Arlene Davila and Yeidy M. Rivero's Contemporary Latina/o Media

Contemporary Latina/o Media

Given that most scholarly work on Latino media tends towards analyses of representations, the collection Contemporary Latina/o Media seeks to redress this emphasis by looking behind the scenes at changing industrial formations as well as their effects on media labor and audiences. As editors Arlene Davila and Yeidy M. Rivero note, “Latino media” has historically been transformed through transnational processes of import and circulation of talent and content — programming scripts, trends, formats — across the continent. Attendant to this complexity, the essays in this collection argue for the need to consider the political economy and cultural politics of Latino media by examining policy decisions, audience practices, and media activism across Spanish-language television and radio as well as digital and alternative media. These entries likewise defy the industry spin about Latinos consumers as the “new hot market” for advertisers and the uncritical celebration of emergent Latino media networks by emphasizing the fact that Latinos remain largely excluded from the industry as a whole. Yet, the collection resists providing a totalizing view of Latino media, instead exposing the erasures and inequalities consistently reproduced as media industries try to incorporate Latinos into their fold.
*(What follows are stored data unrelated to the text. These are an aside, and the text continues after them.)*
Simulation summary

When Ni₃La₃Ge₂(010) surface (Cmcm) (10.3 Å thick) is calculated with DFT-r2SCAN, the calculated energy gap is 0.0 eV.
We ran DFT-HSE06 on VZr₃HfN₅(110) surface (I4mm) (9.0 Å thick) (remark: not the ground state) and found that its calculated energy gap is 0.0 eV.
As measured, bulk Fe3Si (Fm-3m) has a band gap of 0 eV (metallic, no gap). We ran DFT-HSE06 on the (0001) surface of Fe3Si (P63/mmc) (6.1 Å film) and found that its calculated energy gap is 0.0 eV.
When AlGa₂InP₂N₂ (P2) is calculated with WC, the calculated energy gap is 0.0 eV.
When GaMnGe(001) surface (I4/mmm) (23.0 Å thick) is calculated with DFT-HSE06, the calculated energy gap is 0.0 eV.
We ran LDA+SOC on a (001) thin film of InSe (indium(II) selenide) (thickness: approx. 9 Å) and found that its calculated energy gap is 0.0 eV.
We ran vdW-DF-C09 on Rb₄OBr₂ (I4/mmm) and found that its calculated energy gap is 0.5 eV.
When Al8SiCN4S2 (Amm2) is calculated with HSE12s, the calculated energy gap is 0.0 eV.
We ran DFT-HSE06 on MoW₅ (C2/m) and found that its calculated energy gap is 0.0 eV.
We ran DFT-HSE06 on Ag₂LaSi₂(100) surface (I4/mmm) (6.4 Å thick) and found that its calculated energy gap is 0.0 eV.
When cryolite-type sodium hexafluoroscandate is calculated with DFT-HSE06, the calculated energy gap is 9.1 eV.
When a (010) thin film of SnAg₄Au (roughly 9 angstroms thick, using the ordered phase's crystallographic axes) is calculated with PBEsol+D3, the calculated energy gap is 0.0 eV.
When a (100) thin film of Al₂Ta₂Hf (≈11-Å-thick layer with the outermost Al substituted by Mg, indices in the ordered crystal's lattice basis) is calculated with DFT-HSE06, the calculated energy gap is 0.0 eV.
When In₄AuIrSr₂ (Amm2) is calculated with DFT-HSE06, the calculated energy gap is 0.0 eV.
We ran HISS on a (010) thin film of CuAl (≈8-Å-thick layer with the outermost Al substituted by Ti, indices in the ordered crystal's lattice basis) and found that its calculated energy gap is 0.0 eV.
When CuRb₂Cs₃Sb₂(112̄0) surface (R3̄m) (12.5 Å thick) is calculated with DFT-HSE06, the calculated energy gap is 0.8 eV.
Computed values

Formula & Case & Functional & Remark & Mo 3d5/2 binding energy (referenced to the Fermi level, calibrated to one measured line) [eV] & EB(Mo 3d5/2) − EB(substrate Mo 3d5/2) [eV] & Mo 3d5/2 XPS shift due to initial-state effects, measured from the substrate's own peak [eV] & Final-state contribution to the Mo 3d5/2 core-level shift relative to the substrate peak [eV] \\
\hline
p(2×1)-O/Mo(110) (0.5 ML, threefold hollow) & surface Mo atom (bonded to O and 10 Mo, and to C of the adsorbate; 1.1 Å below the adsorbate-free surface's top heavy atom; one of 2 alike) beside reacted GaMe3 (split into C2H6Ga (on O) and CH3 (on Mo)), adsorption density 0.89 nm⁻² & r²SCAN ΔSCF on r²SCAN+rVV10 geometries & its lab check passed, but had no case like this; other products may be lower & 228.16 & 0.26 & 0.35 & -0.09 \\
Compound, Space group, Case, Theory, Remark, Result
MnP-type rhodium monogermanide, -, "structure optimized with r2SCAN, axes chosen so that c > a > b", r2SCAN, -, "specific Sharvin conductance, (001) plane 0.441 ×10¹⁵ S/m²; specific Sharvin conductance, (100) plane 0.312 ×10¹⁵ S/m²; specific Sharvin conductance, (010) plane 0.775 ×10¹⁵ S/m²; specific Sharvin conductance, (110) plane 0.690 ×10¹⁵ S/m²; specific Sharvin conductance, (101) plane 0.359 ×10¹⁵ S/m²; specific Sharvin conductance, (011) plane 0.715 ×10¹⁵ S/m²"
Ni2Ge, Pnma, "r2SCAN structure, axes b < a < c", r2SCAN, -, "specific Sharvin conductance, (001) plane 0.563 ×10¹⁵ S/m²; specific Sharvin conductance, (100) plane 0.642 ×10¹⁵ S/m²; specific Sharvin conductance, (010) plane 0.610 ×10¹⁵ S/m²; specific Sharvin conductance, (110) plane 0.639 ×10¹⁵ S/m²; specific Sharvin conductance, (101) plane 0.632 ×10¹⁵ S/m²; specific Sharvin conductance, (011) plane 0.604 ×10¹⁵ S/m²"
antiperovskite Sc3InC, Pm-3m, r2SCAN structure, HSE06, "its Fermi surface is small, so slight doping could change this greatly", "specific Sharvin conductance, (001) plane 0.0361 ×10¹⁵ S/m²; specific Sharvin conductance, (110) plane 0.0328 ×10¹⁵ S/m²; specific Sharvin conductance, (111) plane 0.0335 ×10¹⁵ S/m²"
A15 trimolybdenum silicide, -, structure optimized with r2SCAN, r2SCAN + spin-orbit coupling, -, "specific Sharvin conductance, (001) plane 0.799 ×10¹⁵ S/m²; specific Sharvin conductance, (110) plane 0.757 ×10¹⁵ S/m²; specific Sharvin conductance, (111) plane 0.756 ×10¹⁵ S/m²"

In this excerpt, Dolores Ines Casillas examines how established ratings systems continually obscure the Latino audience from industry metrics. Casillas details the inadequacies of the measurement practices by Arbitron, the premiere radio ratings company, in light of the rise in Spanish-language radio. Arbitron introduced the Portable People Meter (PPM), a digital technology meant to record listeners’ preferences without the person’s active involvement, as a way to resolve limitations in its listener diaries methods — in particular, minorities’ low response rate meant their listening habits were reported based on merely a handful of diaries. Still, the company’s broader ratings collection practices continue to struggle to capture the Latino market. For one, the new PPM has raised Arbitron’s subscription costs, leaving many small radio stations, most of which broadcast in Spanish, unable to afford the benefits of Arbitron’s services. As well, Arbitron’s recruitment of listeners for sampling depends on mail and landline outreach, while many Latinos in the United States have no registered address and use mobile phones instead of landlines. As Casillas points out, the industry’s overreliance on a ratings system whose practices are not attuned to the diversity of listeners’ conditions has dual repercussions: Latinos continue to be excluded from audience measurements, and therefore, radio stations that cater to them cannot create revenue by selling airtime to advertisers. 

At a time when Latina/o media industrial practices and audience negotations take place in an increasingly interconnected and convergent mediascape, this collection's essays furthermore prove a valuable contribution to media industry studies as a whole. 

Arlene Davila and Yeidy M. RIvero, eds. Contemporary Latina/o Media. New York: New York University Press, 2014.